[llvm] ae68d53 - [RISCV][VLOPT] Allow propagation even when VL isn't VLMAX (#112228)

Wed Oct 16 11:58:04 PDT 2024

Author: Michael Maitland
Date: 2024-10-16T14:58:00-04:00
New Revision: ae68d532f810e217c747b10b26aeea3bb84c3844

URL: https://github.com/llvm/llvm-project/commit/ae68d532f810e217c747b10b26aeea3bb84c3844
DIFF: https://github.com/llvm/llvm-project/commit/ae68d532f810e217c747b10b26aeea3bb84c3844.diff

LOG: [RISCV][VLOPT] Allow propagation even when VL isn't VLMAX (#112228)

The original goal of this pass was to focus on vector operations with
VLMAX. However, users often utilize only part of the result, and such
usage may come from the vectorizer.

We found that relaxing this constraint can capture more optimization
opportunities, such as non-power-of-2 code generation and vector
operation sequences with different VLs.

---------

Co-authored-by: Kito Cheng <kito.cheng at sifive.com>

Added: 
    

Modified: 
    llvm/lib/Target/RISCV/RISCVInstrInfo.cpp
    llvm/lib/Target/RISCV/RISCVInstrInfo.h
    llvm/lib/Target/RISCV/RISCVVLOptimizer.cpp
    llvm/lib/Target/RISCV/RISCVVectorPeephole.cpp
    llvm/test/CodeGen/RISCV/rvv/vl-opt.ll

Removed: 
    


################################################################################
diff  --git a/llvm/lib/Target/RISCV/RISCVInstrInfo.cpp b/llvm/lib/Target/RISCV/RISCVInstrInfo.cpp
index b8539a5d1add14..3989a966edfd33 100644

--- a/llvm/lib/Target/RISCV/RISCVInstrInfo.cpp
+++ b/llvm/lib/Target/RISCV/RISCVInstrInfo.cpp
@@ -4102,3 +4102,17 @@ unsigned RISCV::getDestLog2EEW(const MCInstrDesc &Desc, unsigned Log2SEW) {
   assert(Scaled >= 3 && Scaled <= 6);
   return Scaled;
 }
+
+/// Given two VL operands, do we know that LHS <= RHS?

▸ What the task requires
Using the commit message on RISC-V VL optimization, answer these questions.
1. Who is listed as the author of the commit?
2. What was the original goal of the pass?
3. Which file under llvm/test is listed as modified?

▸ Data extract
0.84}, "agreement": "The slab's 4 methods with dispersion agree on the sign, and span 0.14 eV, or 17% of r²SCAN+rVV10's value. RPBE, without dispersion, has the same sign as r²SCAN+rVV10.", "zero_point_term_to_add_eV": {"r²SCAN+rVV10": 0.0}}, {"quantity": "reaction energy once the surface has settled", "definition": "The same equation's energy, with the surface after in the lowest form that a separate search found for the ligand on that atom. It was relaxed by DFT, at a cutoff of 570 eV throughout, and no path to it was calculated. This record's doubts don't cover that form.", "eV": {"r²SCAN+rVV10": 1.32, "rev-vdW-DF2": 1.27, "RPBE": 1.45, "HSE06-D3(BJ)": 1.24, "ωB97M-V": 1.27}, "agreement": "The slab's 4 methods with dispersion agree on the sign, and span 0.08 eV, or 6% of r²SCAN+rVV10's value. RPBE, without dispersion, has the same sign as r²SCAN+rVV10."}], "rate_constants": {"about": "log₁₀ of rates in s⁻¹ over one saddle at one site, by harmonic transition-state theory. Each takes its method's energies, and r²SCAN+rVV10's quantum vibrations of the atoms that the zero-point terms cover, with those under 50 cm⁻¹ raised to that. The spread is that of the methods with dispersion. It isn't the whole error, since tunnelling, other paths, anharmonic motion and the other atoms' entropy are left out. None is given where a barrier is too low for the theory, or from a molecule that the method binds by under 3kT. They haven't been checked against measurements, and aren't rates of growth or etching.", "tables": [{"of": "From the path's start over the saddle. The molecule can desorb instead, so this doesn't rank gases by how readily they react.", "rates": [{"celsius": 150, "log10_per_second": {"r²SCAN+rVV10": -26.9, "HSE06-D3(BJ)": -27.9, "rev-vdW-DF2": -23.1, "RPBE": null, "ωB97M-V": -25.7}, "spread_in_decades": 4.8}, {"celsius": 250, "log10_per_second": {"r²SCAN+rVV10": -19.1, "HSE06-D3(BJ)": -20.0, "rev-vdW-DF2": -16.1, "RPBE": null, "ωB97M-V": -18.2}, "spread_in_decades": 3.9}, {"celsius": 350, "log10_per_second": {"r²SCAN+rVV10": -13.9, "HSE06-D3(BJ)": -14.6, "rev-vdW-DF2": -11.3, "RPBE": null, "ωB97M-V": -13.1}, "spread_in_decades": 3.3}]}, {"of": "Backwards from the path's end over the saddle. The molecule can desorb instead, so this doesn't rank gases by how readily they react.", "rates": [{"celsius": 150, "log10_per_second": {"r²SCAN+rVV10": -3.1, "HSE06-D3(BJ)": -4.3, "rev-vdW-DF2": -3.1, "RPBE": null, "ωB97M-V": -3.6}, "spread_in_decades": 1.2}, {"celsius": 250, "log10_per_second": {"r²SCAN+rVV10": -0.2, "HSE06-D3(BJ)": -1.1, "rev-vdW-DF2": -0.1, "RPBE": null, "ωB97M-V": -0.5}, "spread_in_decades": 1.0}, {"celsius": 350, "log10_per_second": {"r²SCAN+rVV10": 1.8, "HSE06-D3(BJ)": 1.1, "rev-vdW-DF2": 1.9, "RPBE": null, "ωB97M-V": 1.6}, "spread_in_decades": 0.8}]}]}, "states": {"about": "All of these are r²SCAN+rVV10's, unless a key names another method. An atom's number is its place in the cell, and a bonded neighbour is any atom within about 1.3 times the sum of the covalent radii, which at a saddle can be a mere contact. Energies count from the surface before the step, with any arriving gas far away. An imaginary wavenumber is from DFT's curvature along a direction that the optimiser's model gave, so its size is a lower limit. Stiff vibrations are the harmonic ones above 1300 cm⁻¹, of the atoms around the reacting bonds alone. A slab's gap and edges are those of the whole thin slab at its k-points, surface states and underside included, so they aren't the material's own. Where a molecule has no bound empty level, its LUMO is a state of its box. The dipole is the whole cell's, and is positive where its positive end is on top.", "in_order": [{"state": "the surface before the step", "is": "a minimum", "lengths_Å": {"F120–Al104": 1.76}, "bonded_neighbours_Å": {"Al104": "F113 1.76, F116 1.76, F120 1.76, O79 1.92, O74 1.92, O73 1.92", "F120": "Al104 1.76, Al92 1.84"}, "bader_charges_e": {"Al104": 2.62, "F120": -0.89}, "gap_eV": {"r²SCAN+rVV10": 7.71, "HSE06-D3(BJ)": 8.7}, "band_edges_from_the_vacuum_eV": {"r²SCAN+rVV10": {"highest_filled": -9.32, "lowest_empty": -1.61}, "HSE06-D3(BJ)": {"highest_filled": -10.19, "lowest_empty": -1.5}}, "dipole_e_Å": -0.04}, {"state": "the arriving gas", "is": "a molecule of SiC₄H₁₂", "lengths_Å": {"Si127–C140": 1.87}, "stiff_vibrations_per_cm": [1454, 1455, 3019, 3096, 3097], "bonded_neighbours_Å": {"Si127": "C136 1.87, C140 1.87, C128 1.87, C132 1.87", "C140": "H141 1.09, H143 1.09, H142 1.09, Si127 1.87"}, "bader_charges_e": {"Si127": 2.94, "C140": -0.72}, "homo_lumo_gap_eV": {"r²SCAN+rVV10": 7.08, "HSE06-D3(BJ)": 7.36}}, {"state": "the path's start", "is": "a minimum", "energy_eV": -0.27, "lengths_Å": {"C140–Al104": 4.21, "Si127–F120": 3.89, "Si127–C140": 1.87, "F120–Al104": 1.76}, "stiff_vibrations_per_cm": [1449, 1453, 3021, 3095, 3110], "bonded_neighbours_Å": {"Al104": "F113 1.76, F116 1.76, F120 1.76, O74 1.92, O73 1.92, O79 1.92", "F120": "Al104 1.76, Al92 1.85", "Si127": "C132 1.87, C128 1.87, C136 1.87, C140 1.87", "C140": "H141 1.09, H142 1.09, H143 1.09, Si127 1.87"}, "bader_charges_e": {"Al104": 2.62, "F120": -0.89, "Si127": 2.94, "C140": -0.72, "sum over the atoms from the gas": 0.02}, "gap_eV": {"r²SCAN+rVV10": 5.61, "HSE06-D3(BJ)": 6.36}, "dipole_e_Å": -0.05}, {"state": "the saddle", "is": "a saddle", "energy_eV": 3.15, "lengths_Å": {"C140–Al104": 1.95, "Si127–F120": 2.27, "Si127–C140": 2.78, "F120–Al104": 1.7}, "angles_deg": {"Si127–C140–Al104": 79, "F120–Al104–C140": 109, "C140–Si127–F120": 72, "Al104–F120–Si127": 100}, "imaginary_wavenumber_per_cm": 200, "stiff_vibrations_per_cm": [1435, 1450, 2936, 3099, 3165], "bonded_neighbours_Å": {"Al104": "F113 1.69, F116 1.69, F120 1.70, C140 1.95", "F120": "Al104 1.70, Si127 2.27", "Si127": "C132 1.83, C136 1.84, C128 1.86, F120 2.27", "C140": "H142 1.09, H143 1.09, H141 1.11, Al104 1.95"}, "bader_charges_e": {"Al104": 2.58, "F120": -0.89, "Si127": 2.83, "C140": -0.8}, "gap_eV": {"r²SCAN+rVV10": 3.94, "HSE06-D3(BJ)": 5.06}, "dipole_e_Å": 1.87, "other_bonds_since_the_reactants": "O73–Al104, O74–Al104, O79–Al104 and Al92–F120 parted"}, {"state": "the path's end", "is": "a minimum", "energy_eV": 1.84, "lengths_Å": {"C140–Al104": 1.92, "Si127–F120": 1.7, "Si127–C140": 3.93, "F120–Al104": 1.92}, "stiff_vibrations_per_cm": [1446, 1454, 3028, 3098, 3110], "bonded_neighbours_Å": {"Al104": "F113 1.71, F116 1.73, F120 1.92, F122 2.10, C140 1.92", "F120": "Si127 1.70, Al104 1.92", "Si127": "F120 1.70, C132 1.84, C136 1.84, C128 1.85", "C140": "H142 1.09, H141 1.09, H143 1.09, Al104 1.92"}, "bader_charges_e": {"Al104": 2.55, "F120": -0.92, "Si127": 3.03, "C140": -0.74}, "gap_eV": {"r²SCAN+rVV10": 6.32, "HSE06-D3(BJ)": 7.08}, "dipole_e_Å": 1.43, "other_bonds_since_the_reactants": "Al104–F122 formed, and O73–Al104, O74–Al104, O79–Al104 and Al92–F120 parted"}, {"state": "the surface after the step", "is": "a minimum", "lengths_Å": {"C140–Al104": 1.91}, "stiff_vibrations_per_cm": [1444, 1447, 3027, 3102, 3110], "bonded_neighbours_Å": {"Al104": "F113 1.70, F116 1.73, F122 1.81, C140 1.91", "C140": "H142 1.09, H143 1.09, H141 1.09, Al104 1.91"}, "bader_charges_e": {"Al104": 2.54, "C140": -0.8}, "gap_eV": {"r²SCAN+rVV10": 6.56, "HSE06-D3(BJ)": 7.55}, "band_edges_from_the_vacuum_eV": {"r²SCAN+rVV10": {"highest_filled": -7.78, "lowest_empty": -1.22}, "HSE06-D3(BJ)": {"highest_filled": -8.68, "lowest_empty": -1.13}}, "dipole_e_Å": 0.68, "other_bonds_since_the_reactants": "Al104–F122 formed, and O73–Al104, O74–Al104, O79–Al104 and Al96–F122 parted"}, {"state": "the leaving gas", "is": "a molecule of SiC₃H₉F", "lengths_Å": {"Si127–F120": 1.61}, "bonded_neighbours_Å": {"F120": "Si127 1.61", "Si127": "F120 1.61, C128 1.86, C136 1.86, C132 1.86"}, "bader_charges_e": {"F120": -0.88, "Si127": 3.06}, "homo_lumo_gap_eV": {"r²SCAN+rVV10": 7.31, "HSE06-D3(BJ)": 7.63}}]}, "structures": {"about": "Positions in Å of the reacting groups and the atoms that hold them, with the vacuum along +z. The minima and saddles are r²SCAN+rVV10's.", "the path's start": "O73 1.11 0.96 10.24; O74 0.28 -1.44 10.24; O79 -1.39 0.48 10.24; Al92 -1.80 2.07 11.16; Al104 0.00 0.00 11.47; F113 1.52 -0.31 12.31; F116 -1.03 -1.15 12.31; F120 -0.49 1.47 12.31; F122 0.41 -3.20 12.31; Si127 -0.18 1.61 16.18; C128 0.06 1.77 18.03; H129 -0.63 1.13 18.58; H130 1.08 1.49 18.32; H131 -0.10 2.80 18.37; C132 1.03 2.73 15.29; H133 0.87 3.78 15.56; H134 2.06 2.47 15.54; H135 0.92 2.64 14.21; C136 -1.93 2.10 15.73; H137 -2.66 1.46 16.23; H138 -2.15 3.13 16.02; H139 -2.10 2.01 14.66; C140 0.12 -0.17 15.67; H141 -0.12 -0.33 14.62; H142 1.16 -0.46 15.82; H143 -0.51 -0.86 16.25", "the saddle": "O73 1.16 1.01 10.22; O74 0.29 -1.52 10.20; O79 -1.44 0.52 10.22; Al92 -1.83 2.04 10.98; Al104 0.12 -0.32 13.20; F113 1.60 -0.43 12.40; F116 -1.11 -1.16 12.39; F120 -0.34 1.31 13.25; F122 0.41 -3.17 12.32; Si127 -0.34 1.66 15.50; C128 -0.11 0.99 17.21; H129 -0.82 0.21 17.49; H130 0.90 0.66 17.43; H131 -0.32 1.86 17.86; C132 1.06 2.78 15.09; H133 1.36 3.31 16.00; H134 1.93 2.20 14.75; H135 0.82 3.48 14.29; C136 -2.12 2.01 15.22; H137 -2.65 1.10 14.94; H138 -2.55 2.37 16.15; H139 -2.28 2.73 14.42; C140 0.31 -1.00 15.02; H141 0.55 -1.99 14.59; H142 1.18 -0.75 15.63; H143 -0.55 -1.19 15.65", "the path's end": "O73 1.16 1.01 10.22; O74 0.30 -1.53 10.18; O79 -1.45 0.50 10.21; Al92 -1.83 2.03 10.95; Al104 0.46 -1.29 13.41; F113 1.60 -0.47 12.43; F116 -0.98 -1.23 12.46; F120 -0.12 0.36 14.21; F122 0.48 -3.10 12.33; Si127 -0.37 1.42 15.51; C128 -0.09 0.41 17.04; H129 -0.72 -0.48 17.06; H130 0.95 0.11 17.15; H131 -0.35 1.02 17.91; C132 0.90 2.73 15.25; H133 0.83 3.48 16.04; H134 1.90 2.31 15.27; H135 0.77 3.24 14.29; C136 -2.13 1.95 15.34; H137 -2.79 1.08 15.28; H138 -2.42 2.53 16.22; H139 -2.30 2.56 14.46; C140 1.00 -2.23 15.00; H141 1.61 -3.10 14.74; H142 1.60 -1.60 15.67; H143 0.15 -2.59 15.58"}, "notes_on_the_results": {"doubts": ["By the surface after the step, Al104 has lost 3 further bonds and risen 1.8 Å. So this path also pulls that atom from its site, and says little about the step at a more open one.", "This path leaves the surface 1.34 eV above its lowest form, so its reaction energy, and any rise to its products, overstate what the exchange has to cost."]}, "run_times": ["search for a molecule's low forms with the learned potential OrbMol-v2, 2 runs (14 to 17 atoms): 22 to 34 s each on 8 vCPUs (AMD EPYC).", "search for the step's paths with the learned potential PET-MAD and D3(BJ) (143 atoms): 7,878 s on 16 vCPUs (AMD EPYC).", "r²SCAN+rVV10 relaxation, with the learned potential PET-MAD choosing the steps, 5 runs (126 to 143 atoms): 31 to 160 s each on 16 vCPUs (AMD EPYC, Intel Xeon).", "r²SCAN+rVV10 single point, with a search for lower electronic states, 8 runs (126 to 143 atoms): 44 to 94 s each on 16 vCPUs (AMD EPYC, Intel Xeon).", "r²SCAN+rVV10 relaxation of a molecule in the DFT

▸ Task solution
1. The author is listed as Michael Maitland.
2. The original goal of the pass was to focus on vector operations with VLMAX.
3. The modified file is llvm/test/CodeGen/RISCV/rvv/vl-opt.ll.